I’m delighted to see Alan’s Records (our Business of the Week) going strong after 24 years.

I spent a lot of time in East Finchley over the summer but always seemed to be on the way to or from somewhere else when I passed the shop on the bus. This weekend, I’ll be sure to pop in.

My childhood was spent in record shops. I can’t have been older than Alan’s eight-year-old customer when I started digging through dusty crates for the music that would go on to soundtrack my teenage years – the Pet Shop Boys, Erasure, Pink Floyd – and soon enough I was planning entire day trips around shops I’d found in the Yellow Pages, in towns that were just about accessible by train with the assistance (or resignation) of a long-suffering parent.

It seemed like a whole world had opened up to me but in truth those years – late ’90s, early 2000s – were vinyl’s nadir. Sales, despite my pocket money, were unsustainably low; shops were closing or downscaling to focus on easier, more reliable sources of income; industrial investment was minimal or non-existent, with manufacturers left to salvage parts for ailing record presses from decommissioned Eastern European plants.

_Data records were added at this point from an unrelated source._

crystal & space group & method & largest lasting moment of a d shell in the paramagnet [μB] & largest instantaneous moment of a d shell [μB] \\
\hline
intermetallic MnFe₂CoNi & Fmm2 & PBEsol+DMFT & 1.724 & 2.421 \\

Calculated properties

crystal & symmetry & functional & remark & formation energy per atom [eV atom⁻¹] \\
\hline
ordered Ga$_{0.2}$Al$_{0.8}$As & No. 119 & DFT (PBEsol) & - & -0.41 \\
RuNi$_4$Si$_{10}$ & No. 166 & OFR2 & - & -0.35 \\
Ta$_2$WN$_3$ & No. 187 & DFT (r2SCAN) & - & -0.92 \\
Co$_5$Te$_6$ & No. 148 & DFT (LDA) & doubtful: it includes the strain energy of another functional's geometry & -0.04 \\
SrMg$_2$Ag$_4$ & No. 139 & DFT (PBEsol) & - & -0.24 \\
ordered NbRhAs$_{0.75}$P$_{0.25}$ & No. 6 & PET-MAD-S 1.6 (machine-learned potential) & - & -0.76 \\
BiSb$_7$S$_{12}$ & No. 6 & PBEsol+D3(BJ) & doubtful: it includes the strain energy of another functional's geometry & -0.44 \\
Sr$_2$CaGa$_2$P$_4$ & No. 1 & DFT (PBEsol) & - & -0.89 \\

DFT results

PbCsI3 [#63] was studied in DFT (PBEsol), where its volume equals 44.3 Å³ per atom. In experiments on PbCsI3 (Pnma), the volume is 47.46 Å³/atom (295 K, diffraction).
wurtzite MgSe [#186] was studied in DFT (r2SCAN), where its volume equals 26.2 Å³ per atom.
ZnLi2GeTe4 [#82] was studied in DFT (r2SCAN), where its volume equals 30.0 Å³ per atom.
Within PET-OMat-S (machine-learned potential), BiSe2 [Ibam] (remark: doubtful) is found to have a volume of 29.3 Å³ per atom.
Within PET-MAD-S 1.6 (machine-learned potential), InN (-2.4% uniaxial strain along [11-20]) is found to have a volume of 15.4 Å³ per atom. In the lab, unstrained InN (P63mc) shows a volume of 15.39 Å³/atom (diffraction).
Within DFT (r2SCAN), MgRh2PtB [P4/mmm] is found to have a volume of 13.8 Å³ per atom.
Within PET-OMat-S (machine-learned potential), Al2GaInN4 [#166] (-1% biaxial strain in the (0001) plane) is found to have a volume of 9.7 Å³ per atom.
Within HSEsol, GaIn2Zr [#139] is found to have a volume of 20.0 Å³ per atom.
Al2NP [#160] (-1.5% biaxial strain in the (0001) plane) was studied in DFT (r2SCAN), where its volume equals 14.6 Å³ per atom.
HfIrCuAl [Imm2] was studied in hybrid DFT (HSE06), where its volume equals 15.4 Å³ per atom.
Within DFT (PBEsol), SnCd2SiAs4 [#82] is found to have a volume of 25.7 Å³ per atom.
Within SCAN, HfAg3NaSe4 [#215] is found to have a volume of 27.3 Å³ per atom.
Within DFT (PBEsol), Al2PSb [#160] (at 4 GPa) is found to have a volume of 23.3 Å³ per atom.
Pb3SnC2Ge2 [#25] (+0.8% biaxial strain in the (001) plane) was studied in DFT (r2SCAN), where its volume equals 24.4 Å³ per atom.
Sn2Pd [#225] (-1.5% uniaxial strain along [001]) was studied in DFT (PBEsol), where its volume equals 22.2 Å³ per atom. When unstrained Sn2Pd (I41/acd) is measured, the volume is 21.37 Å³/atom (diffraction).
Within r2SCAN-L, Ru4NiAl5 [P4/mmm] is found to have a volume of 13.1 Å³ per atom.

DFT results

formula	space group	system	observed	theory	remark	result
Sc2ZrO	P63/mmc, no. 194	-	-	DFT (r2SCAN)	-	V/N 17.5 A^3/atom
Mn3Co	Pmmn, no. 59	-	-	PET-OMat-S (machine-learned potential)	-	E_f -0.07 eV/atom
In2Ag3Au3Sb2	P21/m	2 + 2 superlattice	-	DFT-PBEsol	doubtful: it relaxed to a cell whose proportions differ from the given one's by over 8%	calculated VBM–CBM gap 0.00 eV
WRh2Ni	Amm2, no. 38	-	-	r2SCAN-L	doubtful: the average over energy may be far from the value at the Fermi level itself, and can even change the other way	DOS within ~0.4 eV of E_F 0.733 states/eV per atom
A15 Ta3Au	Pm-3n, no. 223	-	volume = 17.78 Å³/atom (diffraction)	DFT (r2SCAN)	-	V/N 17.7 A^3/atom
HfZr6In	P-6m2, no. 187	-	-	PET-OMat-S (machine-learned potential)	-	E_f -0.09 eV/atom
Te2As2S	-	atomically thin sheet, bilayer, parallel stacking, Te over S	-	sX-LDA	-	ionization potential (IP) 5.25 eV
BSe	-	sheet, two layers, turned 180°, Se over a hollow	-	r2SCAN+D3(BJ)	-	adhesion energy between the two layers 0.276 J/m²
SrInSnH	P3m1, no. 156	-	-	DFT-PBEsol	-	m_h* (harmonic average over directions) 0.090 m₀
TiNbIr2SiGe	P-6m2, no. 187	superlattice with 2/2 periodicity	-	hybrid DFT (HSE06)	-	calculated VBM–CBM gap 0.00 eV
Fr2ZnCdAs2	P-6m2, no. 187	superlattice with 1/1 periodicity	-	hybrid DFT (HSE06)	-	V/N 34.6 A^3/atom
Cr4AsP	P4/mmm, no. 123	superlattice with 1/1 periodicity	-	PBEsol+SOC	not the ground state	calculated VBM–CBM gap 0.00 eV
HfIn3	I4/mmm, no. 139	-	-	DFT-PBEsol	-	E_f -0.16 eV/atom
ScCoBC	Pmm2, no. 25	superlattice with 2/2 periodicity	-	rVV10	doubtful: it includes the strain energy of another functional's geometry	E_f -0.30 eV/atom
YLuAg2Te4	P-3m1, no. 164	superlattice with 2/2 periodicity	-	PET-OMat-S (machine-learned potential)	-	E_f -0.88 eV/atom
magnesium titanium trioxide	Cmcm, no. 63	-	-	DFT-PBEsol	-	m_h* (harmonic average over directions) 0.758 m₀
BaAg2As2	I4/mmm, no. 139	-	-	TM	-	calculated VBM–CBM gap 0.00 eV
UAsSe	P4/nmm, no. 129	-	saturation moment per atom = 0.43 μB (4.2 K, spontaneous moment from easy-axis magnetisation)	hybrid DFT (HSE06)	-	net spin moment 0.89 Bohr magnetons per atom
CdHgSeS	R-3m, no. 166	superlattice with 4/4 periodicity	-	DFT-PBEsol	doubtful: the k-mesh, or the interpolation on it, may be too coarse	DOS within ~0.4 eV of E_F 0.344 states/eV per atom
CaNiPdGeSi	P4/nmm	1 + 1 superlattice	-	DFT (r2SCAN)	-	density 6.124 g/cm3; mean nearest-neighbour distance 2.508 Å; lattice parameter a 4.131 Å; c-axis lattice parameter 9.724 Å; mean bond length at the Ni site for 4-fold coordination 2.375 Å; mean bond length at the Pd site for 4-fold coordination 2.468 Å
ruthenium dinitride	Pnnm, no. 58	-	-	DFT-PBEsol	-	Debye characteristic temperature from elastic data 769.1 K
SnPbO2	P4mm, no. 99	superlattice with 1/1 periodicity	-	rev-vdW-DF2	-	V/N 19.0 A^3/atom
NiAs-type AuSn	-	-	formation enthalpy = -30.51 kJ/mol (273 K, liquid-metal solution calorimetry)	DFT (r2SCAN)	-	E_f -0.13 eV/atom
SnHgSe2	-	sheet, two layers, parallel, Se over Sn	-	DFT (LDA)	doubtful	work function 4.44 eV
1. monoclinic K3PuO4(OH)2·2H2O [P21/c]: r2SCAN+U formation energy per atom -1.7 eV atom⁻¹
2. monoclinic Zn11PtY [C2/m]: r2SCAN meta-GGA formation energy per atom -0.3 eV atom⁻¹
3. monoclinic Cu2AgF4 [C2/c]: r2SCAN+U formation energy per atom -1.5 eV atom⁻¹
4. tetragonal In2Sr3F12 [P4/mbm]: r2SCAN meta-GGA formation energy per atom -3.6 eV atom⁻¹
5. orthorhombic Ni6Zr3P5 [Pmmn]: r2SCAN meta-GGA formation energy per atom -1.0 eV atom⁻¹
6. monoclinic NaKCsCl3 [P21/m]: r2SCAN+rVV10 formation energy per atom -2.2 eV atom⁻¹
7. monoclinic Gd2O6S [C2/c]: r2SCAN meta-GGA formation energy per atom -2.9 eV atom⁻¹
8. orthorhombic AlRhNiY2 [Imm2]: r2SCAN meta-GGA formation energy per atom -0.7 eV atom⁻¹
9. tetragonal In3AuPt12 [P4/mmm]: r2SCAN meta-GGA formation energy per atom -0.3 eV atom⁻¹
10. hexagonal In3PdCa2 [P63/mmc]: r2SCAN meta-GGA formation energy per atom -0.6 eV atom⁻¹
11. Cs2PdI2Br4 [I4/mmm]: r2SCAN+rVV10 formation energy per atom -1.1 eV atom⁻¹
12. triclinic C10H14CuN2O7S2 [P-1]: r2SCAN+rVV10 formation energy per atom -0.5 eV atom⁻¹
13. NbPt [P4/mmm]: r2SCAN meta-GGA formation energy per atom -0.7 eV atom⁻¹
14. monoclinic PdMg2Sr2 [C2/c]: r2SCAN meta-GGA formation energy per atom -0.3 eV atom⁻¹
15. orthorhombic PdCu2Si [Cmcm]: r2SCAN meta-GGA formation energy per atom -0.2 eV atom⁻¹
16. cubic Pa3BiRb4O12 [Im-3m]: r2SCAN meta-GGA formation energy per atom -2.8 eV atom⁻¹
17. hexagonal Zn3Rh2Sr [P6/mmm]: r2SCAN meta-GGA formation energy per atom -0.5 eV atom⁻¹
18. triclinic Hf7SrO15 [P-1]: r2SCAN meta-GGA formation energy per atom -3.7 eV atom⁻¹
19. monoclinic Au5Si2Te7 [C2]: r2SCAN+rVV10 formation energy per atom 0.0 eV atom⁻¹
20. monoclinic N4H4O4 [P21/c]: r2SCAN+rVV10 formation energy per atom -0.3 eV atom⁻¹ [measured: formation enthalpy -150.6 kJ/mol (solid)]
21. orthorhombic Ga2NiLa5 [Pbam]: r2SCAN meta-GGA formation energy per atom -0.4 eV atom⁻¹
22. Ho8CoGa3 [P63mc]: r2SCAN meta-GGA formation energy per atom -0.5 eV atom⁻¹
23. CuNi(SO4)2 [P21/c]: r2SCAN+U formation energy per atom -1.4 eV atom⁻¹
24. monoclinic SnTlKSe2 [C2/m]: r2SCAN+rVV10 formation energy per atom -0.7 eV atom⁻¹
25. Y5Ga2Ge2 [Cmce]: r2SCAN meta-GGA formation energy per atom -0.8 eV atom⁻¹
26. NbRhPt2 [P4/mmm]: r2SCAN meta-GGA formation energy per atom -0.7 eV atom⁻¹
27. orthorhombic copper silver sulfide [Fddd]: r2SCAN meta-GGA formation energy per atom -0.1 eV atom⁻¹
28. monoclinic La6P3SeS2 [C2/m]: r2SCAN+rVV10 formation energy per atom -2.2 eV atom⁻¹
29. tetragonal Au4Ta3 [I4/mmm]: r2SCAN meta-GGA formation energy per atom -0.1 eV atom⁻¹
30. tetragonal GaZn3Th [I4mm]: r2SCAN meta-GGA formation energy per atom -0.4 eV atom⁻¹
31. WC-type ZrS [P-6m2]: r2SCAN meta-GGA formation energy per atom -1.9 eV atom⁻¹
32. monoclinic PuAgKCl5 [C2/c]: r2SCAN+U formation energy per atom -1.9 eV atom⁻¹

InGaZnO₄ (amorphous), O atom (bonded to 1 In and 2 Zn; 3.45 Å from the defect) at an O vacancy (charge +2; the missing O was bonded to 1 In and 3 Zn; nearest metals Zn at 2.0 Å, Zn at 2.1 Å, In at 2.3 Å, Zn at 2.6 Å and In at 3.2 Å) / LAK on r2SCAN geometries (remark: such values missed their lab check; a learned potential made the glass) / quadrupole coupling C_Q of ¹⁷O: -0.80 MHz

First-principles data

When Ti3Co2NiSi3 (Amm2) is calculated with r2SCAN, the calculated energy gap is 0.00 eV.
We ran vdW-DF2 on a 2D sheet of AlFeP2S6 and found that its calculated energy gap is 0.00 eV.
Measurements on bulk SrPd2As2 (I4/mmm) find a band gap of 0 eV (a metal, no gap). We ran PBEsol on a SrPd2As2(100) slab (#129) (4.4 Å slab) and found that its calculated energy gap is 0.00 eV.
When a LaYO3(11-20) slab (#156) (5.7 Å slab) is calculated with PBE, the calculated energy gap is 2.43 eV.
As measured, bulk SnSe2 (P-3m1) has a band gap of 1.02 eV. When a 2D sheet of 1T-SnSe2 (#164) (layer count 5) is calculated with RPBE+D3, the calculated energy gap is 0.55 eV.
When Li2NbBiO6 (R-3) is calculated with HSE06@PBE, the calculated energy gap is 2.99 eV.
In the lab, BAs (zincblende, F-43m) shows a band gap of 1.82 eV. We ran HSE06@PBE on BAs (#187) and found that its calculated energy gap is 0.90 eV.
We ran PBE on MoAu (#166) and found that its calculated energy gap is 0.00 eV.
We ran PBE0@PBE on a Mg4PBr5(10-10) slab (#189) (20.4 Å slab) and found that its calculated energy gap is 3.77 eV.
We ran PBEsol on an InAl2N2As(11-20) slab (#156) (7.0 Å slab) (remark: doubtful: the gap is so narrow that the bands may be crossed or inverted) and found that its calculated energy gap is 0.13 eV.
Experimentally, Mg0.25Zn0.75O (alloy, wurtzite, P63mc) has a band gap of 3.8 eV (film, 300 K, optical absorption). We ran WC on MgZn3O4 (#221) and found that its calculated energy gap is 1.26 eV.
When bulk SiO2 (phase not stated) is measured, the band gap is 9.1 eV (298 K). When the (001) surface of moganite (SiO2) (#15) (10.3 Å slab) is calculated with HSE06@PBE, the calculated energy gap is 3.97 eV.
We ran HSE06@PBE on an α-NaS(10-10) slab (#189) (11.1 Å slab) and found that its calculated energy gap is 1.44 eV.
When a film with its surfaces parallel to the (10-10) planes of TaNb2N3 (~7 Å thick ({11-20} of the parent hexagonal lattice), outermost N replaced by P) is calculated with PBE, the calculated energy gap is 0.00 eV.
As measured, bulk GaAs (zincblende, F-43m) has a band gap of 1.43 eV. When the (11-20) surface of wurtzite GaAs (P63mc) (8.0 Å film) is calculated with WC, the calculated energy gap is 1.47 eV.
In the lab, bulk LiF (Fm-3m) shows a band gap of 14.2 eV. When a rocksalt LiF(001) slab (10.0 Å slab) is calculated with PBE, the calculated energy gap is 7.08 eV.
{"formula": "Pb2Sb2Te4S", "sg": "P-3m1, #164", "case": "temperature: 600, bands: hse06, doping: 19", "xc": "r2SCAN's bands fitted to HSE06's (without spin-orbit coupling)", "E_g (HSE06) of the input bands (negative values indicate overlap) [eV]": 0.41}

wurtzite GaN (P63mc), magnesium replacing gallium adjacent to oxygen replacing nitrogen
functional: r2SCAN
minimum computed energy of the pair at 3.23 Å relative to the pair at its shortest separation (total charge 0): 0.53 eV
minimum computed energy of the pair at 3.73 Å relative to the pair at its shortest separation (total charge 0): 0.58 eV
minimum computed energy of the pair at 3.74 Å relative to the pair at its shortest separation (total charge 0): 0.58 eV
minimum computed energy of the pair at 4.54 Å relative to the pair at its shortest separation (total charge 0): 0.59 eV

monoclinic HfO2, carbon replacing oxygen adjacent to tungsten replacing hafnium
functional: r2SCAN
remark: C_O–W_Hf can rearrange into a lower defect
minimum computed energy of the pair at 3.57 Å relative to the pair at its shortest separation (total charge 0): 3.48 eV
minimum computed energy of the pair at 3.73 Å relative to the pair at its shortest separation (total charge 0): 3.62 eV
minimum computed energy of the pair at 3.92 Å relative to the pair at its shortest separation (total charge 0): 3.34 eV
minimum computed energy of the pair at 4.28 Å relative to the pair at its shortest separation (total charge 0): 3.56 eV
minimum computed energy of the pair at 4.52 Å relative to the pair at its shortest separation (total charge 0): 3.42 eV
minimum computed energy of the pair at 4.77 Å relative to the pair at its shortest separation (total charge 0): 3.52 eV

DFT results

Crystal; Case; Theory; Remark; Force on the bombarding species [eV/Å]; Distance between the projectile and the nearest S atom [Å]; Projectile depth d below the host's uppermost atom (d < 0 above it) [Å]; E_k(projectile) [eV]
ML MoS2; one impact of a neutral 35 eV Ar atom, incident along the normal, aimed at a point 0.1 Å from the middle of the widest gap between the top atoms, on a line that passes 1.73 Å from S at the top and 1.87 Å from S at the top, slab at 0 K, at the moment of the greatest force on the projectile; r²SCAN molecular dynamics; one trajectory, not a mean; 14.7; 1.96; -0.68; 21.90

Calculated properties

At the r²SCAN level, NaBaHfBiO6 (space group I-4m2) shows an average volume per atom of 14 Å³ per atom.
According to Tersoff (force field), GeSi₉ (space group Cm) (at 6 GPa) has an average volume per atom of 19 Å³ per atom.
According to GGA-PBEsol, SnAuCu₂ (space group F4̄3m) has an average volume per atom of 16 Å³ per atom.
At the MACE-MPA-0 (machine-learned potential) level, In4Ga2PAs5 (space group P3m1) (at 4.5 GPa) shows an average volume per atom of 25 Å³ per atom.
At the GGA-PBE level, NbNa₂SbO₆ (space group R3̄) shows an average volume per atom of 12 Å³ per atom.
According to AM05, AlAgPtNi (space group F4̄3m) has an average volume per atom of 14 Å³ per atom.
At the GGA-PBEsol level, PtIrNa₈O₈ (space group P4/m) (+3.6% strain applied along the [110] axis) shows an average volume per atom of 14 Å³ per atom.
According to PET-OMAD-S (machine-learned potential), WNb2 (space group P-3m1) (+1% biaxial strain in the (0001) plane) has an average volume per atom of 17 Å³ per atom.
At the revPBE level, Nb₂TaN₃ (space group C2/m) (at 5 GPa) shows an average volume per atom of 11 Å³ per atom.
At the GGA-PBEsol level, SnGeSe2 (space group R-3m) shows an average volume per atom of 24 Å³ per atom.
According to GGA-PBE, NiPdCoFe (space group P4mm) has an average volume per atom of 12 Å³ per atom.
At the rigid-ion Morse (force field) level, TiZr₂GeO₈ (space group Cm) (biaxial ε∥ = +3%, (100) plane) shows an average volume per atom of 14 Å³ per atom.
According to MACE-MPA-0 (machine-learned potential), La2FeTiO6 (space group P4/mmm) has an average volume per atom of 12 Å³ per atom.
According to GGA-PBE, K2SnCl6 (space group Fm-3m) (at 1 GPa) has an average volume per atom of 28 Å³ per atom. In experiments on K2SnCl6 (Fm-3m) at ambient pressure, the volume is 27.64 Å³/atom (diffraction).
At the revPBE level, Sn₂Ag₂Ni₃Pd (space group Pm) (biaxial ε∥ = +0.75%, (010) plane) shows an average volume per atom of 16 Å³ per atom.
According to r2SCAN+rVV10, NbP (space group I4₁md) (biaxial ε∥ = -3%, (001) plane) has an average volume per atom of 16 Å³ per atom.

Calculated properties

low cristobalite (SiO2) was studied in MACE-MPA-0+D3(BJ) (machine-learned potential) (remark: without LO-TO splitting), where its highest-frequency Γ mode without LO–TO splitting equals 1145 cm^-1. As measured, it has a highest zone-centre phonon of 1196 cm⁻¹ (powder, infrared spectroscopy).
Within LDA, Zn3Cr2Li3 (space group #99) ((001) in-plane biaxial strain of +1.5%) is found to have a total magnetic moment per atom of 0.95 μB/atom.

First-principles data

SrSb3 (space group C2/m) | MACE-MPA-0 (machine-learned potential) | bulk modulus K 32 GPa
orthorhombic indium monosulfide | DFT-PBEsol | bulk modulus K 33 GPa
ordered Ta₁.₅Nb₀.₅Ni (space group Fmm2, orthorhombic) | DFT-PBEsol | bulk modulus K 227 GPa
La₂PdCuGe₂ (space group P-6m2, hexagonal) | HISS | bulk modulus K 87 GPa
NaBeP (space group P-6m2, hexagonal) | DFT-PBEsol | bulk modulus K 53 GPa
NaGeP (space group R3m, rhombohedral) | DFT (LDA) | bulk modulus K 46 GPa
Cs₃Rb₂AuSb₂ (space group R-3m, rhombohedral) | DFT-PBEsol | bulk modulus K 15 GPa
Pb₂CdSnSe₄ (space group P2/m, monoclinic) | DFT-PBEsol | bulk modulus K 57 GPa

We ran DFT-PBE on Pt3IrNbTa3 (space group No. 25) (no spin) and found that its bulk modulus is 246 GPa.
We ran DFT-PBE on Hf2TaB6 (space group P6/mmm) and found that its density is 11.48 g/cm³ and its states at Fermi level is 0.19 per eV per atom.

With r2SCAN meta-GGA, we obtain for CoIrMnPb (F-43m) a formation energy per atom of 0.06 eV per atom.

With r2SCAN meta-GGA, we obtain for MgRh2Ta (Fm-3m) a formation energy per atom of -0.61 eV per atom.

With WC, we obtain for CsKH2Cl4 (I422) (remark: doubtful: it includes the strain energy of another functional's geometry) a formation energy per atom of -1.32 eV per atom.

Calculations on BCdMg2N3 (P63/mmc) with DFT (PBEsol) yield a volume per atom of 13.6 Å3/atom.

Calculations on CrFe5In2 (I4/mmm) with DFT (PBEsol) yield a transverse acoustic velocity v_T in polycrystalline form of 2.555 km s⁻¹ and a Debye temperature (elastic) of 360.2 K.

Calculations on Be2NiO6Pd (R3) with r2SCAN meta-GGA yield a formation energy per atom of -1.42 eV per atom.

With DFT-LDA, we obtain for Al2CoCuIr2Ti2 (P-4m2) (spins parallel) a D(E) averaged from about 0.4 eV below to about 0.4 eV above E_F of 0.632 states/eV per atom, a degree of spin polarisation around E_F of 9.76 % and a maximum site-projected spin moment of 0.843 Bohr magnetons.

Calculations on Hf2O6PbSr (Pmma) (Pmma order with 33% unlike pairs) with PBE0 yield an onset energy of strong light absorption (abs. coeff. 10/μm) of 6.049 eV, a reflectivity R(λ = 589 nm) of 12.58 %, an index of refraction at 589 nm of 2.099, an optical constant k at λ = 589 nm of 0.000, an index of refraction at 193 nm of 2.986 and an optical constant k at λ = 193 nm of 0.487.

With DFT (PBEsol), we obtain for GaGdRh (C2/m) a D(E) averaged from about 0.2 eV below to about 0.2 eV above E_F of 0.538 states/eV per atom, a degree of spin polarisation around E_F of -5.45 %, a maximum site-projected spin moment of 6.789 Bohr magnetons and an energy relative to the P-62m phase of 82.40 meV atom⁻¹.

Calculations on MnVPt6Ni (Fmm2) with PET-OMat-S (machine-learned potential) yield a formation energy per atom of -0.37 eV per atom.

Calculations on CoCuSe2 (P-4m2) with r2SCAN+SOC (remark: not the ground state) yield a net magnetic moment μ of 0.74 μB per atom.

Calculations on AsSc3Se5Y3 (Cm) with r2SCAN meta-GGA yield a calculated VBM–CBM gap of 0.00 eV.

With DFT-LDA, we obtain for CdPb3Se4 (Amm2) an effective mass of electrons of 0.12 m₀.

Calculations on Bi2CaO8Sn (Cmmm) with SevenNet-l3i5+D3(BJ) (machine-learned potential) yield a Hill-averaged shear modulus G_H of 51.89 GPa, a Young's modulus (Voigt–Reuss–Hill average) of 136.4 GPa, a Hill-averaged Poisson ratio of 0.314, a longitudinal acoustic velocity (polycrystalline average) of 5.230 km s⁻¹, a transverse acoustic velocity v_T in polycrystalline form of 2.722 km s⁻¹ and a Debye temperature (elastic) of 376.9 K.

With PBEsol+D3(BJ), we obtain for 2H delafossite copper gallium oxide (+1% uniaxial strain along [0001]) (remark: doubtful) a hole eff. mass (directional harmonic avg.) of 3.697 m₀.

With MACE-MPA-0+D3(BJ) (machine-learned potential), we obtain for SrAl2O4 (P21) (-0.5% biaxial strain in the (100) plane) a volume per atom of 13.8 Å3/atom. Experiment gives unstrained SrAl2O4 (P21) a volume of 13.71 Å³/atom (diffraction).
r²SCAN gives C at the fcc Ir Σ9 (221)[11̄0] symmetric tilt GB (1 solute atom per 0.89 nm²) (remark: this method missed its lab check) a min E_seg vs. interstitial solute in bulk Ir (E_seg < 0: segregation favored) of -1.74 eV.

Q: What does r2SCAN give for calcium nitride bromide [R3m]?
A: The length of lattice vector a is 3.687 Å, the unit-cell parameter c is 20.98 Å, the calculated density is 3.511 g/cm^3 and the mean NN distance is 2.612 Å.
DFT results

ZrRuIrAl (F-43m), substitutional Pd impurity at the Ru site, 1 of 8 replaced / AM05 / calculated HOMO-LUMO gap 0.000 eV
AgCuF3 (Pnma) / r2SCAN (remark: doubtful: it relaxed to a cell whose proportions differ from the given one's by over 8%) / formation enthalpy -1.57 eV/atom
InAlAsSb (R3m), substitutional Zn impurity at the Al site, 1 of 7 replaced / WC (remark: doubtful: it includes the strain energy of another functional's geometry) / substitutional energy 1.07 eV
Nb2Te (P4/nmm), sheet, 1 layer / r2SCAN+D3(BJ) / cleavage energy 0.67 J/m2
melilite-type Ba2MgGe2O7, substitutional Cl impurity at the O site (next to 1 Ge), 1 of 14 replaced / LDA / net spin magnetization integrated over the cell 0.944 μ_B / maximum local spin moment 0.320 μ_B
NaLaTiO4 (100) (P4/nmm), slab thickness = 3.7 Å / HSE06 / conduction band minimum below the vacuum level 1.43 eV
AgIn2SbTe2 (010) (Cmc21), slab thickness = 11.8 Å / HISS / ionization energy 5.35 eV
In4Se3S, substitutional P impurity at the S site (site 2 of 2) in a sheet, 1 of 4 replaced / r2SCAN / net spin magnetization integrated over the cell 1 μ_B / maximum local spin moment 0.370 μ_B
Ca2SCl2 (R-3m) / LDA / average volume per atom 23.8 Å³/atom
chrome carbide (Cmcm), substitutional Sn impurity at the Cr site (site 1 of 2), 1 of 18 replaced / HSE06 / substitutional energy 4.30 eV
Ti4AlN3 MAX phase, substitutional Ca impurity at the Ti site (3-fold site), 3.12% Ca-doped / r2SCAN (remark: doubtful: the moment doesn't fit the electron count, so bands are partly filled on this k-mesh) / net spin magnetization integrated over the cell 0.632 μ_B / maximum local spin moment 0.046 μ_B
ZrCuSn (Pnma), (010) surface, 4.3 Å film / r2SCAN / vacuum work function 4.23 eV
YNbN2 (010) (Pnma), slab thickness = 6.5 Å / r2SCAN / average DOS within approximately ±0.2 eV of the Fermi level 0.466 states/eV per atom
Hf4Bi2SbAs (P-3m1), substitutional Si impurity at the As site, 1 of 4 replaced / PBEsol / average DOS within approximately ±0.4 eV of the Fermi level 0.351 states/eV per atom
LaAgCdP2 (P3m1), neutral antisite Cd on the La sublattice, 45-atom cell, μ_i = μ_i(pure element) / r2SCAN / E_f 4.83 eV
CaScB4 (P6/mmm) / SCAN+rVV10 / average DOS within approximately ±0.2 eV of the Fermi level 0.194 states/eV per atom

Yet fast-forward 15 years and the picture is completely different. After a decade of growth, 2017 saw more (new) records sold in the UK than in any year since 1991.

I wonder what lessons, if any, the news business – another once mighty media industry that has been brought to its knees in the digital age – can learn from the resurgence in records’ popularity.

If anything, it might be that we’re wrong to assume people invariably value convenience and immediacy over quality, or that the market’s shift in that direction is entropic. It’s no secret newspapers don’t have the resources they once did – my job is to decide how best to deploy them so what we still do produce is high quality, and offers something you can’t get elsewhere.

No, records and news aren’t the same. But I feel sure that if our industry survives, it won’t be through a race to the bottom.